Strange things are afoot at the Circle K...
--Theodore “Ted” Logan

I’ve recently learned that Alex Winter and Keanu Reeves are planning a third installment in their film series that started with the famous (or infamous) Bill and Ted’s Excellent Adventure. The news brought a grin to my face and a whimsical impulse to visit the virtue of Excellence, as defined by that wonderful example of goofball 80s SciFi comedy movies.

Normally the word “excellence” brings to mind driving ambition and images of necks bestrewn with gold-medals. We think of Excellence as being a quality of perfect performance, often attained with great effort.

What I love about Bill and Ted is that they turn that notion of Excellence all around. Rather than Excellence implying a race in which combatants ambitiously elbow out their inferiors for recognition, Bill and Ted define Excellence as a way of behaving towards others with Kindness, as in, “Be excellent to each other!” (They follow this with a reminder to find Joy in life’s day-to-day: “Party on, dudes!”)

I have to admit, Bill and Ted’s Excellent Adventure is not my usual cup of tea. (My friends know that in fact I strongly prefer films with two of any of the following: Cute Boys, Giant Bugs, and Explosions. Men in Black, The Fifth Element, and Starship Troopers are the rare examples that can claim all three. Despite the rest of the world’s opinion to the contrary, I do NOT consider Keanu Reeves as meeting the “cute boy” requirement, even back then. He just doesn’t float my boat. But, I digress... ) Still, the film grows on you. Bill and Ted perfectly capitulate the Tarot archetype of the Fool, and their adventure the Fool’s Journey. There’s something so guileless about them that you can’t help but like them and root for them.

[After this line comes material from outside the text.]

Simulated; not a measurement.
{"material": "amorphous AlLaO₃ on Si", "family": "amorphous insulators on silicon, germanium and other cubic channels", "design": {"channel": "Si", "host": "Al", "guest": "La", "share": 0.5, "nitrogen": 0}, "what": "one periodic stack of amorphous AlLaO₃ and Si(001), with two interfaces", "formula": "Al23La23O85Si88", "method": "A stack is periodic, with two abrupt interfaces on Si(001), and has no native oxide, interlayer, hydrogen or fixed charge. The insulator has just enough extra anions to take the electrons of the faces' cut bonds. The insulator was melted and quenched between the faces by the learned potential PET-MAD, with every mass set to 25 u, under restraints that keep the channel whole, its back bonds free of anions, the anions apart and the film unpolarised. Then r²SCAN relaxed it for up to about eight steps at one k-point, with the channel's inner planes held, and lined up the two sides by the potentials at their atoms. The insulator's edges are medians over 6 cells of the glass alone, which PET-MAD quenched and r²SCAN relaxed. They are from PBE0 with 1/ε∞ of exact exchange, in one snapshot of PET-MAD's zero-point and 300 K vibrations. The channel's edges are HSE06's at r²SCAN's lattice, with the valence edge raised as spin–orbit coupling raises r²SCAN's. The code is our DFT code, but for the channel's lattice and spin–orbit shift and the glass's ε∞, which are VASP's.", "check_against_measurements": {"summary": "This method failed its check, against internal photoemission from one group on 12 channels and photoemission from seven groups on silicon. Between channels, a change in the insulator's conduction edge over the channel's valence edge was 0.68 eV off (root mean square), where 0.5 was allowed and predicting no change gives 0.70. A change of insulator was 0.69 eV off for electrons, against 0.64, and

The Excellence that that Bill and Ted preach--mostly by example, at least until they apparently become the founders of an advanced society of the 27th Century--is an aggregate virtue (much like Honor, which we saw contains ingredients like Discipline, Courage, and Fidelity.) I think Excellence as Bill and Ted define it would include bits of Kindness, Joy, Simplicity, and Innocence.

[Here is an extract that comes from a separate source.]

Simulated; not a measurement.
{"material": "YSi on CdSe(10-10)", "family": "semiconductors under one contact", "design": {"semiconductor": "CdSe", "face": "(10-10)", "contact": "YSi"}, "name": "YSi on CdSe(10-10)", "semiconductor": "CdSe", "semiconductor_face": "(10-10)", "contact": "YSi", "contact_structure": "CrB type", "contact_space_group": "Cmcm", "spin": "none, so any magnetic order is left out", "terminating_element": null, "segregated_element": null, "method": "Periodic cells of alternating semiconductor and contact, each with two interfaces and its own orientation of the contact, which takes the strain. The learned potential PET-MAD chose each cell's endings and arrangement. Our DFT code then relaxed all but the semiconductor's middle in r²SCAN (PAW, 480 eV). A barrier joins r²SCAN's Fermi level to the bulk's HSE06 band edges through the electrostatic potential in that middle, with spin–orbit coupling in the valence edge. It and the interface energy are means of the cell's two interfaces. The interface energy is against the bulk semiconductor and the strained contact, whose strain energy is the learned potential's, at the chemical potentials given, which are in the middle of any range that is left free, and against the pure element for any added atoms. That with no reservoir has each cell at the potentials that favour it least, of those that the two crystals allow. A relaxation has settled once its forces are under 0.12 eV/Å and the next step promises under 0.03 eV, or once they are under 0.35 eV/Å and two steps have gained under 0.03 eV.", "check_against_measurements": {"summary": "The calculated electron barriers were compared with 84 published values, for cleanly laid metals and a few silicides on 16 semiconductors, and their difference between two semiconductors under one contact was 0.42 eV off (root mean square), or 0.38 eV without two partly finished cases. Diamond, SiC, GaN and ZnO were then set aside, as their barriers had been 0.6 to 1.2 eV off in separate checks of changing the contact, and on the other eleven it was 0.30 eV off, against 0.58 eV for predicting none, with barriers that were 0.16 eV too low on average, and nearly 0.4 eV on ZnS, ZnTe and CdTe. The difference between two contacts on one III–V crystal was worse than predicting none, and so was that between two nitrides or other such compounds on Si or Ge. On Ge, counting a later comparison, six of the seven contacts that were calculated under 0.35 eV measure 0.49 to 0.60. The ordered alloys, InAs, GaSb, AlSb, AlP, BP, BAs, BeTe, CdSe, the polar faces of CdS, compound contacts on any of these but Si and Ge, hole barriers, interface energies and the effect of changing the face are unchecked.", "properties": {"electron barrier": {"bar": "missed, with an error in a change of 0.42 eV, against a bar of 0.40 and 1.50 for predicting no change, once two partly finished cases are counted", "least_change_taken_as_resolved": "0.45 eV"}}, "failed": {"a barrier's change between two contacts on one III–V crystal": "an error in a change of 0.22 eV, against a bar of 0.40 and 0.17 for predicting no change", "a barrier's change between two nitrides or other such compounds on Si or Ge": "an error in a change of 0.36 eV, against a bar of 0.40 and 0.26 for predicting no change"}}, "notes": ["every interface is clean and at 0 K; the search lets the outer 3 to 4 Å of each crystal mix, which for a reactive metal can take up most or all of the contact, as that may be only 11 Å thick", "the search is short and can miss the lowest arrangement, and the barriers have no image lowering or band bending", "the k-mesh is shifted to leave out the zone's centre, so states at a band's very edge aren't sampled; a negative barrier means that the Fermi level lies in the band, and its size is rough", "VASP supplied the band edges' small steps from the k-mesh to the true extrema, and the spin–orbit shift"], "caution": "Some of these results are doubtful; see the notes after them.", "electron_barrier_eV": -0.45, "hole_barrier_eV": 1.87, "hse06_band_gap_eV": 1.41, "interface_energy_J_per_m2": -1.75, "interface_energy_with_no_reservoir_J_per_m2": -0.08, "values_are": "means over the cells", "cells_without_a_result": 0, "barrier_standard_error_eV": 0.22, "barrier_standard_error_is": "from the difference between a cell's two interfaces", "chemical_potentials_against_the_elements_eV": {"Cd": -0.76, "Se": -0.76, "Y": -0.92, "Si": -0.92}, "cells": [{"contact_face": "(010)", "contact_strains_percent": [-0.7, -5.8], "area_angstrom2": 61.6, "formula": "Cd25Se31Si16Y25", "electron_barrier_eV": -0.45, "hole_barrier_eV": 1.87, "interface_energy_J_per_m2": -1.75, "rough_electron_barriers_at_the_semiconductors_upper_and_lower_faces_from_the_field_in_its_middle_eV": [-0.23, -0.68], "depth_of_the_deepest_atom_whose_bonding_differs_from_the_bulks_angstrom": 3.5, "k_mesh": [4, 4, 1], "largest_force_eV_per_angstrom": 0.062, "relaxation_settled": true, "thickest_mixed_layer_angstrom": 2.9, "contact_atoms": 41, "contact_atoms_over_3.6_angstrom_from_the_semiconductors": 24, "structure_from_the_learned_potential": {"lattice_angstrom": [[4.346, 7.089, 0.0], [-4.346, 7.089, 0.0], [-3.798, -0.293, 40.846]], "species": ["Si", "Si", "Si", "Si", "Y", "Y", "Y", "Y", "Y", "Y", "Y", "Y", "Se", "Se", "Se", "Se", "Cd", "Se", "Cd", "Y", "Se", "Cd", "Se", "Cd", "Cd", "Se", "Cd", "Se", "Cd", "Se", "Cd", "Se", "Cd", "Se", "Cd", "Se", "Cd", "Se", "Cd", "Se", "Cd", "Se", "Cd", "Se", "Cd", "Se", "Cd", "Se", "Cd", "Se", "Cd", "Se", "Cd", "Se", "Cd", "Se", "Se", "Cd", "Se", "Cd", "Cd", "Cd", "Se", "Se", "Cd", "Y", "Y", "Y", "Y", "Se", "Se", "Se", "Se", "Y", "Y", "Y", "Y", "Si", "Si", "Si", "Si", "Si", "Si", "Si", "Si", "Y", "Y", "Y", "Y", "Y", "Y", "Y", "Y", "Si", "Si", "Si", "Si"], "cartesian_positions_angstrom": [[-2.027, 6.016, -16.59], [1.229, 4.245, -16.583], [0.143, 9.563, -16.573], [3.403, 7.787, -16.567], [-2.573, 8.675, -15.938], [0.69, 6.902, -15.924], [-1.488, 3.353, -15.925], [-0.398, 12.221, -15.913], [-2.018, 6.042, -13.675], [1.23, 4.238, -13.651], [0.146, 9.538, -13.559], [3.37, 7.792, -13.434], [-2.594, 8.677, -13.035], [-1.454, 3.424, -13.019], [0.639, 6.852, -13.0], [-0.379, 12.199, -12.989], [1.446, 9.506, -10.508], [3.414, 7.725, -10.405], [-1.283, 8.778, -10.449], [-0.262, 12.131, -10.13], [-2.376, 4.42, -8.408], [-2.222, 7.239, -8.486], [2.135, 4.396, -8.276], [2.208, 7.096, -7.972], [-0.123, 3.546, -6.879], [0.074, 0.913, -6.861], [-0.062, 10.555, -6.826], [-0.023, 7.907, -6.912], [0.0, 14.177, -4.391], [0.0, 11.513, -4.391], [0.0, 7.088, -4.391], [0.0, 4.424, -4.391], [-2.173, 10.633, -3.136], [-2.173, 7.968, -3.136], [2.173, 10.633, -3.136], [2.173, 7.968, -3.136], [-2.173, 7.088, -0.627], [-2.173, 4.424, -0.627], [2.173, 7.088, -0.627], [2.173, 4.424, -0.627], [0.0, 10.633, 0.627], [0.0, 7.968, 0.627], [0.0, 3.544, 0.627], [0.0, 0.879, 0.627], [0.0, 7.088, 3.136], [0.0, 4.424, 3.136], [0.0, 14.177, 3.136], [0.0, 11.513, 3.136], [2.173, 10.633, 4.391], [2.173, 7.968, 4.391], [-2.173, 10.633, 4.391], [-2.173, 7.968, 4.391], [2.255, 7.044, 6.854], [2.162, 4.398, 6.932], [-2.21, 7.022, 6.826], [-2.186, 4.365, 6.982], [-0.002, 7.868, 8.008], [-0.042, 10.502, 8.096], [0.032, 0.855, 8.17], [0.012, 3.54, 8.238], [-3.694, 6.874, 10.584], [-0.843, 7.837, 10.547], [0.213, 4.644, 10.731], [-0.313, 10.733, 10.85], [1.952, 7.096, 10.948], [-1.469, 5.77, 12.784], [1.911, 3.979, 12.796], [0.68, 9.234, 13.005], [3.923, 7.497, 13.404], [-0.951, 3.124, 13.986], [-2.006, 8.432, 14.042], [1.183, 6.507, 14.079], [0.179, 11.923, 14.111], [1.784, 11.048, 16.424], [-0.406, 7.49, 16.433], [0.702, 2.206, 16.44], [2.853, 5.701, 16.456], [2.323, 8.38, 17.308], [-3.114, 6.62, 17.328], [-0.93, 10.148, 17.351], [0.138, 4.843, 17.361], [-1.485, 5.729, 18.884], [0.697, 9.266, 18.876], [1.778, 3.951, 18.876], [3.95, 7.5, 18.862], [0.151, 11.927, 19.594], [-2.024, 8.383, 19.601], [-0.941, 3.064, 19.597], [1.237, 6.611, 19.597], [-1.479, 5.727, 21.906], [0.691, 9.266, 21.901], [1.778, 3.951, 21.901], [3.953, 7.498, 21.895], [0.15, 11.928, 22.659], [-2.026, 8.384, 22.674], [-0.937, 3.069, 22.666], [1.237, 6.609, 22.666]]}, "structure_relaxed_in_r2scan": {"lattice_angstrom": [[4.346, 7.089, 0.0], [-4.346, 7.089, 0.0], [-3.8, -0.289, 40.818]], "species": ["Si", "Si", "Si", "Si", "Y", "Y", "Y", "Y", "Y", "Y", "Y", "Y", "Se", "Se", "Se", "Se", "Cd", "Se", "Cd", "Y", "Se", "Cd", "Se", "Cd", "Cd", "Se", "Cd", "Se", "Cd", "Se", "Cd", "Se", "Cd", "Se", "Cd", "Se", "Cd", "Se", "Cd", "Se", "Cd", "Se", "Cd", "Se", "Cd", "Se", "Cd", "Se", "Cd", "Se", "Cd", "Se", "Cd", "Se", "Cd", "Se", "Se", "Cd", "Se", "Cd", "Cd", "Cd", "Se", "Se", "Cd", "Y", "Y", "Y", "Y", "Se", "Se", "Se", "Se", "Y", "Y", "Y", "Y", "Si", "Si", "Si", "Si", "Si", "Si", "Si", "Si", "Y", "Y", "Y", "Y", "Y", "Y", "Y", "Y", "Si", "Si", "Si", "Si"], "cartesian_positions_angstrom": [[-2.032, 6.018, -16.584], [1.226, 4.244, -16.578], [0.14, 9.562, -16.558], [3.397, 7.791, -16.529], [-2.57, 8.675, -15.934], [0.682, 6.904, -15.924], [-1.5, 3.362, -15.928], [-0.402, 12.222, -15.908], [-2.012, 6.041, -13.656], [1.221, 4.25, -13.647], [0.149, 9.541, -13.591], [3.364, 7.779, -13.466], [-2.602, 8.682, -13.03], [-1.437, 3.408, -13.024], [0.64, 6.865, -12.979], [-0.385, 12.189, -12.974], [1.455, 9.503, -10.56], [3.41, 7.734, -10.37], [-1.301, 8.78, -10.501], [-0.269, 12.148, -10.131], [-2.382, 4.394, -8.398], [-2.21, 7.206, -8.532], [2.134, 4.414, -8.257], [2.223, 7.107, -7.943], [-0.131, 3.552, -6.914], [0.108, 0.921, -6.837], [-0.066, 10.554, -6.842], [-0.033, 7.901, -6.903], [0.0, 14.177, -4.391], [0.0, 11.513, -4.391], [0.0, 7.088, -4.391], [0.0, 4.424, -4.391], [-2.173, 10.633, -3.136], [-2.173, 7.968, -3.136], [2.173, 10.633, -3.136], [2.173, 7.968, -3.136], [-2.173, 7.088, -0.627], [-2.173, 4.424, -0.627], [2.173, 7.088, -0.627], [2.173, 4.424, -0.627], [0.0, 10.633, 0.627], [0.0, 7.968, 0.627], [0.0, 3.544, 0.627], [0.0, 0.879, 0.627], [0.0, 7.088, 3.136], [0.0, 4.424, 3.136], [0.0, 14.177, 3.136], [0.0, 11.513, 3.136], [2.173, 10.633, 4.391], [2.173, 7.968, 4.391], [-2.173, 10.633, 4.391], [-2.173, 7.968, 4.391], [2.261, 7.026, 6.869], [2.158, 4.377, 6.919], [-2.236, 7.004, 6.848], [-2.195, 4.344, 6.97], [-0.004, 7.855, 7.955], [-0.053, 10.48, 8.139], [0.018, 0.829, 8.207], [0.003, 3.533, 8.268], [-3.666, 6.75, 10.628], [-0.785, 7.733, 10.534], [0.221, 4.655, 10.707], [-0.204, 10.829, 10.822], [2.041, 7.174, 10.927], [-1.482, 5.788, 12.782], [1.946, 4.046, 12.754], [0.666, 9.244, 12.95], [3.916, 7.506, 13.41], [-0.964, 3.153, 13.974], [-2.012, 8.475, 14.003], [1.16, 6.518, 14.079], [0.168, 11.921, 14.125], [1.782, 11.056, 16.444], [-0.412, 7.497, 16.448], [0.691, 2.217, 16.443], [2.841, 5.708, 16.479], [2.311, 8.388, 17.316], [-3.112, 6.627, 17.325], [-0.941, 10.156, 17.35], [0.132, 4.848, 17.365], [-1.492, 5.735, 18.893], [0.686, 9.271, 18.885], [1.771, 3.958, 18.887], [3.944, 7.508, 18.87], [0.147, 11.936, 19.567], [-2.032, 8.39, 19.576], [-0.952, 3.072, 19.574], [1.228, 6.618, 19.58], [-1.488, 5.728, 21.906], [0.686, 9.272, 21.905], [1.772, 3.96, 21.903], [3.945, 7.504, 21.895], [0.142, 11.935, 22.624], [-2.027, 8.385, 22.641], [-0.939, 3.072, 22.64], [1.22, 6.616, 22.646]]}}], "notes_on_the_results": {"notes": ["in cell 1 the two interfaces together are rich in the semiconductor's anions, as the search could choose among a face's endings and add atoms; a real contact with fewer to draw on could have another barrier", "at electron barriers under 0.16 eV the Fermi level is inside r²SCAN's own conduction band, whose electrons may hold the barrier up", "in its cell the two crystals have mixed, so the interface isn't abrupt: the barrier there is that of the mixed layer found, and not of the contact's own crystal and face, and the interface energy includes the heat of that reaction, as far as this thin cell and short search let it go", "the search could add or remove atoms at the chemical potentials given, as if from a reservoir, and the interface energy includes what that gained; had the two crystals been their only source, with pure elements left over, the same cells would give −0.08 J/m², or less if those elements reacted in turn", "the calculated gap is 0.2 to 0.4 eV narrower than the measured one"]}, "run_times": ["structure search with the learned potential PET-MAD, 2 runs (92 to 97 atoms): 565 to 626 s each on 16 vCPUs (AMD EPYC).", "r²SCAN relaxation in our DFT code (97 atoms): 95 s on 16 vCPUs (AMD EPYC).", "r²SCAN single point in our DFT code (97 atoms): 516 s on 16 vCPUs (AMD EPYC)."]}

As such, Excellence reminds me of the Buddhist virtue Maitri. Often translated as “loving-kindness,” Pema Chodron explains that Maitri might be better translated as “unconditional friendliness.” Bill and Ted indeed seem to espouse a simple Friendliness to the various characters they encounter in space and time. And that’s excellent!

So today, tap into your inner Ted or channel your higher Bill, and bring that Joyful Friendliness of Excellence to the people around you. How do your words and deeds tell people to be excellent to each other, and to party on?

May we see the gates of Excellence, and perhaps make a home there.

Oh, and: San Dimas High School Football RULES!

2 comments:

  1. That you ended with the "San Dimas High School Football Rules!" scene made me feel all warm and happy inside. Incidentally, the SoCal dance-punk bank the Ataris actually recorded a "prom anthem" called "San Dimas High School Football Rules!" which I find conceptually amusing...

    Ah, Bill & Ted: you are not just characters, you are an emblems for those of us who were in high school when there was an Evil Empire and an Iron Curtain, China was a sleeping Communist backwater, the economy was booming, there was no need for solar panels on the White House because oil was $10/barrell, and the Gipper was president. Thing were somehow simpler, then.

    Medieval Lord: "Take them to the Iron Maiden!"

    Bill & Ted [thinking he means the 80s heavy metal band]: "Excellent!"

    Great post.

    ReplyDelete
  2. Why, thank you, Monozygotic Other! It makes me feel good to have you riding along... I know, it's goofy, but I really do love Bill and Ted. Party on, dudes!